I've been trying to change several Weka String attributes to Nominal attributes using StringToNominal
.
Using the Filter without options produces the desired result for the class attribute. StringToNominal defaults to using the last attribute and the class is successfully converted to a Nominal
StringToNominal stringFilter = new StringToNominal();
stringFilter.setInputFormat(insts);
Instances filteredInsts = Filter.useFilter(insts, stringFilter);
However, if I try to do the same thing by passing an option, the class attribute remains a String
StringToNominal stringFilter = new StringToNominal();
String[] options = new String[2];
options[0] = "-R"; //Range option
options[1] = Integer.toString(insts.classIndex()); //The class attribute index
stringFilter.setOptions(options);
stringFilter.setInputFormat(insts);
Instances filteredInstsWOpts = Filter.useFilter(insts, stringFilter);
Here is a MCVE for the error. It produces the output "true, false". The correct output is "true, true"
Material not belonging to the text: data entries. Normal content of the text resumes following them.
Si 8.439 4.888 7.431
Si -0.069 6.117 7.407
Si 3.575 7.33 7.398
Si 10.881 9.735 7.436
Si 2.362 10.944 7.397
Si 5.984 12.162 7.419
Si 7.225 8.539 7.452
Si 2.959 3.041 8.738
Si 7.829 0.618 8.759
Si 11.498 1.84 8.762
Si 6.609 4.247 8.77
Si 10.275 5.512 8.775
Si 1.757 6.701 8.766
Si 5.393 7.919 8.794
Si 9.072 9.115 8.825
Si 0.531 10.375 8.768
Si 4.163 11.523 8.793
Si 3.552 1.216 10.109
Si 7.244 2.445 10.139
Si 10.902 3.682 10.123
Si 2.381 4.856 10.11
Si 6.013 6.074 10.142
Si 1.118 8.532 10.104
Si 8.425 10.974 10.131
Si -0.086 12.2 10.131
Si 9.686 7.277 10.212
Si 4.748 9.704 10.187
Si 5.39 1.821 11.45
Si 1.735 0.613 11.497
Si 9.076 3.103 11.495
Si 0.584 4.242 11.485
Si 4.188 5.451 11.499
Si 7.823 6.67 11.542
Si 11.56 7.872 11.549
Si 2.897 9.042 11.53
Si 6.589 10.367 11.489
Si 10.25 11.603 11.481
Si 9.682 1.29 12.845
Si 4.842 3.626 12.845
Si 7.102 8.512 12.825
Si 10.793 9.729 12.793
Si 2.29 10.917 12.808
Si 5.966 12.204 12.839
Si 1.188 2.443 12.9
Si 0.249 6.078 12.923
Si 3.352 7.152 12.927
Si 8.534 4.894 12.957
C 1.941 6.223 13.803
Si 8.932 9.174 14.144
Si 0.417 10.372 14.132
Si 7.802 0.752 14.152
Si 10.493 5.577 14.235
Si 5.239 7.925 14.185
Si 4.096 11.561 14.151
Si 11.486 1.917 14.254
Si 3.05 3.049 14.263
Si 6.613 4.239 14.288
H 1.016 7.456 15.214
Si 2.385 5.097 15.284
Si 8.315 11.069 15.422
Si 5.96 6.161 15.51
Si 9.733 7.435 15.498
Si 12.006 12.165 15.488
Si 3.562 1.15 15.623
Si 4.696 9.773 15.568
Si 10.914 3.738 15.672
Si 7.139 2.389 15.751
Si 0.861 8.806 15.816
Si 7.931 6.591 16.665
Si 1.746 0.194 16.82
Si 0.688 4.485 16.832
Si 6.39 10.92 16.767
Si 10.15 11.516 16.782
Si 8.868 3.553 16.899
Si 4.129 5.694 16.877
Si 2.782 9.47 16.93
Si 5.512 1.054 16.992
O 8.254 5.059 17.146
Si 11.079 8.623 17.079
O 2.374 10.976 17.428
O 10.452 10.065 17.5
H 4.354 4.381 17.555
O 0.372 5.919 17.552
H 9.865 0.344 17.843
O 7.852 7.636 17.918
O 1.247 3.543 18.06
O 1.196 0.945 18.156
O 6.853 10.164 18.165
O 3.042 8.54 18.269
O 9.2 3.102 18.442
O 11.235 7.899 18.534
Si 4.094 7.345 18.64
Si 11.678 6.382 18.839
Si 7.011 8.684 18.809
O 10.373 5.45 18.923
O 5.526 8.056 18.932
Si 1.612 2.259 18.983
Si 4.614 1.37 19.199
O 3.216 2.232 19.237
Si 9.633 4.178 19.584
O 4.33 12.051 19.809
O 3.698 6.718 20.111
O 5.646 2.152 20.177
O 0.398 6.301 20.164
O 7.808 8.838 20.202
O 0.773 2.183 20.369
O 8.371 4.719 20.401
O 10.69 3.474 20.541
H 2.131 11.043 20.591
O 6.045 5.739 20.796
H 2.379 7.982 21.048
O 10.626 0.911 21.101
O 8.025 1.488 21.063
O 8.746 11.162 21.108
Si 3.463 11.423 21.053
Si 11.536 2.268 21.159
Si 4.682 6.381 21.379
Si 6.573 2.043 21.498
Si 7.255 4.955 21.519
Si 8.126 9.724 21.52
Si 9.147 0.462 21.621
Si 0.53 6.931 21.646
O 1.696 8.045 21.723
O 4.21 10.134 21.683
O 11.309 7.628 22.049
O 6.747 3.533 22.107
O 3.349 0.384 22.206
O 5.05 7.733 22.174
O 3.984 5.275 22.326
O 6.728 9.855 22.314
O 9.198 9.041 22.499
O 5.878 1.088 22.62
O 0.797 5.676 22.631
Si 5.24 9.287 22.582
O 11.789 2.678 22.706
O 7.765 5.859 22.765
O 9.065 0.545 23.239
Si 4.354 1.157 23.202
O 3.923 2.707 23.156
O 9.96 4.584 23.198
Si 10.386 8.237 23.213
Si 3.879 4.251 23.577
Si 11.002 3.527 23.842
Si 8.944 5.66 23.858
O 9.725 7.049 24.105
Si 1.084 5.312 24.171
O 11.288 9.149 24.21
O 4.993 9.442 24.185
O 2.457 4.494 24.292
O 11.322 0.247 24.45
Si 9.869 0.938 24.576
O 4.265 0.471 24.676
O 10.109 2.527 24.741
O -0.095 4.342 24.731
O 5.05 4.529 24.668
O 1.16 6.675 25.019
O 1.718 12 24.956
O 4.807 7.063 25.124
O 8.38 5.112 25.262
Si 5.442 8.515 25.443
O 7.069 8.495 25.597
Si 0.24 12.16 25.599
Si 3.107 0.112 25.754
Si 11.188 9.378 25.822
O 9.08 0.436 25.874
Si 4.949 5.631 25.852
O 9.597 9.427 26.093
O -0.231 10.751 26.284
Si 1.131 7.38 26.471
O 2.27 8.531 26.499
O 0.331 1.315 26.565
O 11.873 8.136 26.624
Si 8.081 9.264 26.614
O 2.927 1.401 26.728
Si 7.748 5.079 26.741
O 6.281 5.754 26.748
O 3.327 11.013 26.724
O 3.68 5.257 26.76
O 7.466 10.752 26.808
O 4.829 8.98 26.873
O 7.455 3.559 27.191
Si 8.296 12.093 27.169
Si 3.335 9.486 27.252
Si 1.573 1.928 27.457
O 1.759 3.55 27.614
O 1.391 6.211 27.584
O 7.293 1.038 27.743
Si 2.484 5.009 27.808
O 8.737 5.877 27.753
O 8.178 8.471 28.02
Si 7.298 2.512 28.403
O 9.337 11.721 28.352
Si 8.746 7.15 28.789
O 3.029 9.385 28.843
O 1.29 1.209 28.885
H -0.148 4.265 29.147
O 5.909 2.592 29.25
H 6.035 10.468 29.205
O 8.577 2.794 29.346
O 3.17 5.157 29.272
O 10.278 7.418 29.322

A periodic cell (CH7O86Si165, charge +1), relaxed in r2SCAN:
259
Lattice="12.1738 0 0 0 12.1738 0 -0.3008 0.1299 29.8115" pbc="T T T"
O 0.981 8.315 0.01
O 5.986 6.061 0.109
Si 9.372 11.241 0.105
O 3.828 1.374 0.227
Si 2.477 8.941 0.404
Si 2.275 0.914 0.543
O 10.426 10.078 0.483
Si 4.495 5.544 0.637
Si 11.741 7.667 0.634
Si 7.128 10.555 0.629
Si 5.308 1.907 0.706
Si 11.919 3.897 0.741
Si 7.475 6.609 0.673
Si 9.57 3.272 0.897
O 9.886 0.293 1.016
Si 2.336 10.97 1.689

import java.util.ArrayList;
import weka.core.Attribute;
import weka.core.DenseInstance;
import weka.core.Instance;
import weka.core.Instances;
import weka.filters.Filter;
import weka.filters.unsupervised.attribute.StringToNominal;
public class TestStringToNominal {
public static void main(String[] args) throws Exception {
ArrayList<Attribute> attInfo = new ArrayList<Attribute>();
attInfo.add(new Attribute("val"));
attInfo.add(new Attribute("class", (ArrayList<String>) null));
Instances insts = new Instances("test instances", attInfo, 1);
insts.setClassIndex(1);
Instance i1 = new DenseInstance(2);
i1.setValue(attInfo.get(0), 0);
i1.setValue(attInfo.get(1), "first");
insts.add(i1);
Instance i2 = new DenseInstance(2);
i2.setValue(attInfo.get(0), 1);
i2.setValue(attInfo.get(1), "second");
insts.add(i2);
StringToNominal stringFilter = new StringToNominal();
stringFilter.setInputFormat(insts);
Instances filteredInsts = Filter.useFilter(insts, stringFilter);
System.out.println(filteredInsts.classAttribute().isNominal());
StringToNominal stringFilterWOpts = new StringToNominal();
String[] options = new String[2];
options[0] = "-R";
options[1] = Integer.toString(insts.classIndex());
stringFilterWOpts.setOptions(options);
stringFilterWOpts.setInputFormat(insts);
Instances filteredInstsWOpts = Filter.useFilter(insts, stringFilterWOpts);
System.out.println(filteredInstsWOpts.classAttribute().isNominal());
}
}
I couldn't find this documented anywhere, but Instances
seems to use zero-based indexing while StringToNominal
seems to use one-based indexing.
Changing
options[1] = Integer.toString(insts.classIndex());
To
options[1] = Integer.toString(insts.classIndex() + 1);
Produces the desired output of "true, true"
The reason this is not immediately apparent, is that StringToNominal
has no effect on non-String type attributes, so in the example, it acts on the zeroth attribute, a numeric type, without any apparent effects.